NYONIN AISHU
[I dolori di una donna] T. int.: A Woman’s Sorrows. Scen.: Mikio Naruse, Chikao Tanaka. F.: Mitsuo Miura. M.: Koichi Iwashita. Scgf.: Masao Totsuka. Mus.: Yoshi Eguchi. Int.: Takako Irie (Hiroko Kawano), Hideo Saeki (Masao), Masako Tsutsumi (Yoshiko), Ko Mihashi (Hiroko’s father), Namiko Hatsuse (Hiroko’s mother), Hideo Saeki (Ryosuke Kitamura), Hyo Kitazawa (Shinichi Horie), Tamae Kiyokawa (Shinichi’mother), Ranko Sawa (Yoko), Heihachiro Ogawa (Toshio Masuda). Prod.: P.C.L. 35mm. D.: 74’. Bn.
Film Notes
One of the finest and most trenchantly feminist of Naruse’s early films, Nyonin aishu brilliantly dissects the situation and feelings of a woman forced into an unhappy and stifling arranged marriage to a man from a wealthy family. Its power and intensity derive in part from Naruse’s sympathetic direction, in part from the touching star performance of lead actress Takako Irie (1911-95). A diva of the Japanese silent cinema, Irie had established her own independent production company in 1932; this was its first collaboration with P.C.L.

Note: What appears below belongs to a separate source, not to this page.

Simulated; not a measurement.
{"formula": "Ba3Cu2P4", "space_group": "C2/m", "property": "optical response and colour of a metal", "method": {"name": "r²SCAN", "program": "dft", "known_error": "In our tests on 21 metals, its reflectance near 633 nm missed the measured one by 4 percentage points in the median, but by 19 to 28 in copper, TiN and AuAl₂, and in an earlier test by 38 in VN."}, "notes": ["The spectrum is that of independent particles, without local fields or spin–orbit coupling. The free electrons' damping isn't calculated, but taken as 0.1 eV. The transitions between bands are smeared by 0.1 eV, and their lifetimes, which would smooth peaks and dips, are left out.", "A reflectance is a flat surface's at normal incidence, and the colour is that of its mirror reflection in daylight. They and ε are means over polarisations. The film is free-standing and has that mean ε, and the sunlight is AM1.5G. The sphere is far smaller than the wavelength, and a value for a range is a mean over photon energy. The dip is the lowest clear local minimum from 390 to 750 nm, and its place is only rough.", "r²SCAN puts the filled d bands of Cu too high, so any transitions from them begin too low, in a true metal by some tenths of an eV.", "The lowest plasmon is taken as the first energy at which ε₁ rises through zero with an ε₂ under 2, or under 5 if that zero is sharp. The strongest peak of energy loss can lie far higher. Over 8 eV ε₁ often grazes zero, so the plasmon can be many eV wide, and another zero could have counted. Its energy hasn't been tested against measurement."], "structure": {"cell": {"a": 11.794, "b": 4.197, "c": 8.391, "beta": 90.69}, "sites": [["Ba", "2a", 0, 0, 0], ["Ba", "4i", 0.338, 0, 0.3294], ["Cu", "4i", 0.388, 0, 0.7203], ["P", "4i", 0.0603, 0, 0.3869], ["P", "4i", 0.279, 0, 0.947]], "relaxed_in": "r²SCAN", "starting_structure": "a calculated one from the Alexandria database"}, "values": {"unscreened_plasma_energy_of_free_electrons_eV": 2.74, "least_unscreened_plasma_energy_over_polarisations_eV": 1.11, "polarisation_of_plasmon_and_onset": "in the direction in which the crystal conducts best", "lowest_plasmon_eV": 11.95, "interband_onset_eV": null, "reflectance_percent": {"450 nm": 35, "550 nm": 34, "633 nm": 33, "650 nm": 33}, "permittivity_at_633_nm": {"ε1": 6.2, "ε2": 8.6}, "dip_in_reflectance": {"wavelength_nm": 630, "reflectance_percent": 33}, "interband_ε2": {"0.5 eV": 29, "0.75 eV": 15, "1 eV": 7.3, "1.25 eV": 8.7, "1.5 eV": 8.1, "2 eV": 8.6, "3 eV": 9.6, "5 eV": 6.7}, "colour_CIELAB": {"L*": 65, "a*": 0, "b*": -2, "C*": 2}, "sunlight_absorbed_by_an_opaque_piece_percent": 60, "daylight_through_a_10_nm_film_percent": 42, "width_of_hyperbolic_range_eV": 0.0, "absorption_of_a_small_sphere_in_water_um2_per_um3": {"400 to 700 nm": 14, "700 to 1350 nm": 8.8}, "mean_interband_ε2_from_800_to_2500_nm": 12}, "ground_state": {"method": "r²SCAN", "program": "dft", "energy_above_hull_meV_per_atom": 81, "magnetic_order": "none"}, "notes_on_the_results": {"notes": ["The free electrons' plasma energy is 2.74 eV (3.6 along b, 2.8 at 36° from c and 1.1 at 37° from a). The plasmon is given for light polarised in the direction in which the crystal conducts best. That polarisation's ε₁ first rises through zero at 1.47 eV, but with an ε₂ of 7.3 that is too damped to count as a plasmon. The lowest zero that is sharp, or has little loss, is the plasmon at 11.95 eV.", "Up to 8 eV, the mean ε₂ of the transitions between bands has a local peak of 10 at 2.6 eV. For light polarised in the direction in which the crystal conducts best, the ε₂ of the transitions between bands is already over 1 at 0.3 eV, the lowest energy that is looked at, so no onset is given. A clear window, in which it stays under 1 just above the plasmon, is looked for only where the plasmon lies under 5 eV.", "At 633 nm, by axis, ε is 4.0 + 8.4i along b, 4.6 + 6.0i at 30° from a and 10 + 11i at 29° from c. Depending on the polarisation, the reflectance runs from 27 to 39%, a contrast of 12 points.", "Between 0.5 and 5 eV, a small sphere of it in water absorbs with its most prominent peak at 0.87 eV, where its cross-section for each volume is 7.2 μm² per μm³ and ε is −1.6 + 6.6i for the polarisation that absorbs most. By 5 eV that cross-section has risen further, to 51. The sphere's plasmon needs ε₁ near −3.5 and a small ε₂.", "From 3.66 eV to 7.05 eV, ε₁ is negative for one polarisation and positive for another, and that is the widest of several such stretches. But to count as hyperbolic it has to be larger in size than ε₂ in both, and no such range is 0.05 eV wide. Within that stretch it comes nearest at 6.20 eV, where ε is −1.9 + 7.2i at 35° from c and 1.9 + 7.7i at 36° from a."]}, "run_times": {"this_property": ["r²SCAN single point with independent-particle optics (9 atoms, 288 k-points, 144-point k-mesh for the optics, 119 bands, k·p interpolation between the k-points): 54 s on 4 vCPUs (AMD EPYC)."]}}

Naruse co-wrote the screenplay with Chikao Tanaka (1905-95), whose wife Sumie was eventually to become Japan’s most famous female screenwriter and to furnish the scripts for many of Naruse’s most celebrated postwar films. Indeed, with its engrossing combination of bleakness and hope, the tone of the film closely resembles that of Naruse’s later work. The film’s distinguished cinematographer, Mitsuo Miura (1902-56), had visited Hollywood in 1928 and was influenced by Josef von Sternberg. He had shot Naruse’s earliest extant film, Koshiben ganbare (Flunky, Work Hard!, 1931), and was to lens Kafuku later in 1937.
In a book on Japanese film directors published in the year of the film’s release, critic Kyoichi Otsuka described the film as a return to form for both Naruse and Irie, praising it for its “depth and authenticity”, and observing that Irie was “the perfect choice for the role”. “Kinema Junpo” critic Seiji Mizumachi likewise praised Irie’s performance as the best of her career since the coming of sound cinema. More recently, Tetsuya Hirano has saluted Naruse’s “brilliant” direction, commenting on “the fast-paced scene changes at the beginning and his signature outdoor scenes”. Susanne Schermann compares the film’s focus on the independence of a married woman with Ibsen’s A Doll’s House, while Catherine Russell calls the film “one of the most damning critiques of women’s social roles to be found in pre-war Japanese cinema”.